Up to this point we have illustrated how the development of an investor and his asset portfolio is analogous to the development of a town, city or region and its business and industry portfolio. You may now rightly wonder why such an analogy would be of importance to explaining the role diversification plays in regional industry evolution. The development up to stage 4 is rather basic and may perhaps provide only a few new insights into regional development. But, if the analogy up to stage 4 is true, the analogy may also be true for stage 5, and that is where the interesting high value (but also high risk) developments are taking place. At stage 5 the analogy is between the knowledgeable and specialized investor who actively trades to get the highest returns and his macro-level counterpart: the specialized industry cluster. We will first examine stage 5 from an economic point of view, followed by formulating hypotheses to test whether related diversification has played a significant role in the industry development of U.S. regions. This section will conclude with completing the analogy from the investor’s point of view, discuss the potential insights gained from this analogy and suggest possible implications this might have on established views of regional development.

Stage 5 of regional development –
The importance of related diversification
In a recent empiric study on the development of Swedish industries Neffke et al. (2009) have found “that industries that were technologically related to pre-existing industries in a region had a higher probability to enter the region, as compared to unrelated industries.” They have also found that these unrelated industries had a higher probability of exiting the region. Their finding would mean that over time a region’s industry portfolio seems to diversify into technologically related industries, while unrelated industries either left the region or left business for good. This technological relatedness therefore seems to have played an important part in the regional diversification and development of Sweden in the years under examination (1969-2002) (Neffke et al., 2009).
When we consider stage 4 of regional development to be a time when a region “discovers” where it excels in, we would indeed expect to find a higher likelihood of related industries entering the region because additional profit can be made. But even before stage 4 we would expect related diversification to play a role in the development of a region. From stage one to stage 2 there would be related diversification in the food, clothing and building industry. From stage 2 to stage 3 as a town or region grows more prosperous the existing industries for food, clothing and building can further diversify into related industries that offer even a greater variety of these basic goods. New industries pertaining to for example leisure may also enter the region as people have sufficiently satisfied their basic needs (Maslow, 1943) and have money to spare on other goods and services.
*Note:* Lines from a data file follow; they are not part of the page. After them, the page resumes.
# A fitted model's guesses for possibly hypothetical materials (not calculations)

Calculations on (V,Li)Ox-inserted amorphous SiO2/HfO2 (inserted cations: 75% V, 25% Li) with ML-r²SCAN (remark: a learned potential made the glass; this method failed a lab check; the HfO2 is largely crystalline) yield a ΔVth of -0.52 V.

With ML-r²SCAN, we obtain for (P,Y)Ox-inserted amorphous SiO2/HfO2 (inserted cations: 75% P, 25% Y) (remark: a learned potential made the glass; this method failed a lab check; the HfO2 is largely crystalline) a ΔVth of -0.41 V.

With ML-r²SCAN, we obtain for (Lu,W)Ox-inserted amorphous SiO2/HfO2 (inserted cations: 50% Lu, 50% W) (remark: a learned potential made the glass; this method failed a lab check; the HfO2 is largely crystalline) a ΔVth of -0.10 V.

With ML-r²SCAN, we obtain for (Pm,Ti)Ox-inserted amorphous SiO2/HfO2 (inserted cations: 75% Pm, 25% Ti) (remark: a learned potential made the glass; this method failed a lab check; the HfO2 is largely crystalline) a ΔVth of -0.41 V.

Calculations on (Sm,Bi)Ox-inserted amorphous SiO2/HfO2 (inserted cations: 75% Sm, 25% Bi) with ML-r²SCAN (remark: a learned potential made the glass; this method failed a lab check; the HfO2 is largely crystalline) yield a ΔVth of -0.60 V.

Calculations on (La,Ra)Ox-inserted amorphous SiO2/HfO2 (inserted cations: 75% La, 25% Ra) with ML-r²SCAN (remark: a learned potential made the glass; this method failed a lab check; the HfO2 is largely crystalline) yield a ΔVth of -0.81 V.

Calculations on amorphous SiO2/HfO2 with an oxide layer of 75% Bi and 25% Mg with ML-r²SCAN (remark: a learned potential made the glass; this method failed a lab check; the HfO2 is largely crystalline) yield a ΔVth of -0.66 V.

Calculations on (Nb,Y)Ox-inserted amorphous SiO2/HfO2 (inserted cations: 50% Nb, 50% Y) with ML-r²SCAN (remark: a learned potential made the glass; this method failed a lab check; the HfO2 is largely crystalline) yield a ΔVth of -0.20 V.

Calculations on amorphous SiO2/HfO2 with an oxide layer of 50% Ba and 50% Gd, at 10.9×10¹⁴ cations/cm² with ML-r²SCAN (remark: a learned potential made the glass; this method failed a lab check; the HfO2 is largely crystalline) yield a ΔVth of -0.97 V.

Calculations on (In,Nb)Ox-inserted amorphous SiO2/HfO2 (inserted cations: 75% In, 25% Nb) with ML-r²SCAN (remark: a learned potential made the glass; this method failed a lab check; the HfO2 is largely crystalline) yield a ΔVth of -0.12 V.

With ML-r²SCAN, we obtain for amorphous SiO2/HfO2 with an oxide layer of 75% Mo and 25% Cs (remark: a learned potential made the glass; this method failed a lab check; the HfO2 is largely crystalline) a ΔVth of -0.92 V.

With ML-r²SCAN, we obtain for SiO2/HfO2 (amorphous, dipole layer: Sc oxide) (remark: a learned potential made the glass; this method failed a lab check; the HfO2 is largely crystalline) a ΔVth of -0.12 V.

With ML-r²SCAN, we obtain for (Yb,Ga)Ox-inserted amorphous SiO2/HfO2 (inserted cations: 75% Yb, 25% Ga) (remark: a learned potential made the glass; this method failed a lab check; the HfO2 is largely crystalline) a ΔVth of -0.18 V.

With ML-r²SCAN, we obtain for (Eu,Tc)Ox-inserted amorphous SiO2/HfO2 (inserted cations: 50% Eu, 50% Tc) (remark: a learned potential made the glass; this method failed a lab check; the HfO2 is largely crystalline) a ΔVth of -0.35 V.

Calculations on (Lu,Mg)Ox-inserted amorphous SiO2/HfO2 (inserted cations: 50% Lu, 50% Mg) with ML-r²SCAN (remark: a learned potential made the glass; this method failed a lab check; the HfO2 is largely crystalline) yield a ΔVth of -0.29 V.

With ML-r²SCAN, we obtain for amorphous SiO2/HfO2 with an oxide layer of 75% Tc and 25% Ce (remark: a learned potential made the glass; this method failed a lab check; the HfO2 is largely crystalline) a ΔVth of -0.31 V.

With ML-r²SCAN, we obtain for amorphous SiO2/HfO2 with an oxide layer of 75% Nb and 25% Gd (remark: a learned potential made the glass; this method failed a lab check; the HfO2 is largely crystalline) a ΔVth of -0.19 V.

Calculations on (Ta,Nb)Ox-inserted amorphous SiO2/HfO2 (inserted cations: 75% Ta, 25% Nb) with ML-r²SCAN (remark: a learned potential made the glass; this method failed a lab check; the HfO2 is largely crystalline) yield a ΔVth of -0.21 V.

With ML-r²SCAN, we obtain for amorphous SiO2/HfO2 with an oxide layer of Pa, at 10.9×10¹⁴ cations/cm² (remark: a learned potential made the glass; this method failed a lab check; the HfO2 is largely crystalline) a ΔVth of -0.21 V.

With ML-r²SCAN, we obtain for amorphous SiO2/HfO2 with an oxide layer of 50% Ge and 50% Tc (remark: a learned potential made the glass; this method failed a lab check; the HfO2 is largely crystalline) a ΔVth of -0.18 V.

With ML-r²SCAN, we obtain for (Mo,Te)Ox-inserted amorphous SiO2/HfO2 (inserted cations: 75% Mo, 25% Te) (remark: a learned potential made the glass; this method failed a lab check; the HfO2 is largely crystalline) a ΔVth of -0.49 V.

Calculations on (Dy,Eu)Ox-inserted amorphous SiO2/HfO2 (inserted cations: 75% Dy, 25% Eu) with ML-r²SCAN (remark: a learned potential made the glass; this method failed a lab check; the HfO2 is largely crystalline) yield a ΔVth of -0.41 V.

With ML-r²SCAN, we obtain for (Zr,Sm)Ox-inserted amorphous SiO2/HfO2 (inserted cations: 75% Zr, 25% Sm) (remark: a learned potential made the glass; this method failed a lab check; the HfO2 is largely crystalline) a ΔVth of -0.19 V.

Calculations on (Ge,Sc)Ox-inserted amorphous SiO2/HfO2 (inserted cations: 75% Ge, 25% Sc) with ML-r²SCAN (remark: a learned potential made the glass; this method failed a lab check; the HfO2 is largely crystalline) yield a ΔVth of -0.07 V.

Calculations on (V,In)Ox-inserted amorphous SiO2/HfO2 (inserted cations: 75% V, 25% In) with ML-r²SCAN (remark: a learned potential made the glass; this method failed a lab check; the HfO2 is largely crystalline) yield a ΔVth of -0.18 V.

Calculations on (Bi,Be)Ox-inserted amorphous SiO2/HfO2 (inserted cations: 75% Bi, 25% Be) with ML-r²SCAN (remark: a learned potential made the glass; this method failed a lab check; the HfO2 is largely crystalline) yield a ΔVth of -0.61 V.

With ML-r²SCAN, we obtain for (Sr,Al)Ox-inserted amorphous SiO2/HfO2 (inserted cations: 75% Sr, 25% Al) (remark: a learned potential made the glass; this method failed a lab check; the HfO2 is largely crystalline) a ΔVth of -0.89 V.

Calculations on amorphous SiO2/HfO2 with an oxide layer of Ra with ML-r²SCAN (remark: a learned potential made the glass; this method failed a lab check; the HfO2 is largely crystalline) yield a ΔVth of -1.12 V.

Calculations on (Ce,Ta)Ox-inserted amorphous SiO2/HfO2 (inserted cations: 75% Ce, 25% Ta) with ML-r²SCAN (remark: a learned potential made the glass; this method failed a lab check; the HfO2 is largely crystalline) yield a ΔVth of -0.47 V.

Calculations on (In,Gd)Ox-inserted amorphous SiO2/HfO2 (inserted cations: 75% In, 25% Gd) with ML-r²SCAN (remark: a learned potential made the glass; this method failed a lab check; the HfO2 is largely crystalline) yield a ΔVth of -0.22 V.

With ML-r²SCAN, we obtain for SiO2/HfO2 (amorphous, dipole layer: Na oxide) (remark: a learned potential made the glass; this method failed a lab check; the HfO2 is largely crystalline) a ΔVth of -1.63 V.

With ML-r²SCAN, we obtain for amorphous SiO2/HfO2 with an oxide layer of 75% Al and 25% Tl (remark: a learned potential made the glass; this method failed a lab check; the HfO2 is largely crystalline) a ΔVth of -0.31 V.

New industries will find it profitable to enter until there is a well-rounded portfolio of activities. From stage 3 to 4 new industries like leisure that have entered the region may further diversify into related industries giving rise to specialties like a movie theatre or theme parks. Regions can also emerge to be more competent in one industry, giving that industry a competitive advantage and allowing it to grow and expand into related industries.
If there were a stage 5 of industry development we would expect stage 5 to be a continuation and enhancement from stage 4. That is, continued entry of related industries and exit of unrelated industry would ultimately result in a highly specialized region. An enhancement from stage 4 would mean that this highly specialized region is also highly successful and distinctly different from a “normal” region specific specialty.
When we view the evolution of industries in U.S. regions, we can say that a highly specialized, successful and distinct area such as Silicon Valley fit the description of being in developmental stage 5. Boschma and Frenken (2009) provide four knowledge transfer mechanisms that are likely to support the process of related diversification, or regional branching as they termed it, in developmental stage 5. The mechanisms they have described are those of firm diversification, spin-offs, labour mobility and social networking, all of which are very present in Silicon Valley. Through these knowledge transfer mechanisms new entrants to Silicon Valley can connect to the knowledge available. The efficiency of knowledge transfer is also very high at stage 5 due to the proximity occupants of such a region would share in their way of thinking, doing business, social network and of course location. Boschma (2005) states however that proximity seems to display a reversed U-Shape relation with innovation; too much proximity will result in too much of the same knowledge and with too little proximity knowledge cannot be transferred to the greatest effect, that is to be of aid in creating new knowledge/innovation. The magical combination for innovation therefore seems to be an adequate amount of proximity for knowledge transfer and an adequate amount of diversity to ensure that there will also be new knowledge. Through combining existing knowledge with new knowledge, new combinations of knowledge can be made. When we take into account that Schumpeter defined the engine of economic growth, the entrepreneur, as an innovator who carries out new combination, we can see how related diversification may prove to play a crucial role for regional development.
In order to empirically test the importance of related diversification on regional development we have formulated the following hypotheses:
(A picture will be inserted around here to illustrate the differences between the hypotheses and the economic thought behind it.)
Hypothesis 1a
The higher the closeness of an industry outside the state portfolio – but in the state - to the state portfolio, the higher the probability that this industry will enter the state portfolio.
Hypothesis 1b
The higher the closeness of an industry outside the state portfolio – but in the state - to the largest industry in the portfolio, the higher the probability that this industry will enter the state portfolio.

Hypothesis 2a
The higher the closeness of an industry outside the state to the state portfolio, the higher the probability that this industry will enter the state.
Hypothesis 2b
The higher the closeness of an industry outside the state to the state portfolio, the higher the probability that this industry will enter the state portfolio
Hypothesis 2c
The higher the closeness of an industry outside the state to the largest industry in the state portfolio, the higher the probability that this industry will enter the state.
Hypothesis 2d
The higher the closeness of an industry outside the state to the largest industry in the state portfolio, the higher the probability that this industry will enter the state portfolio.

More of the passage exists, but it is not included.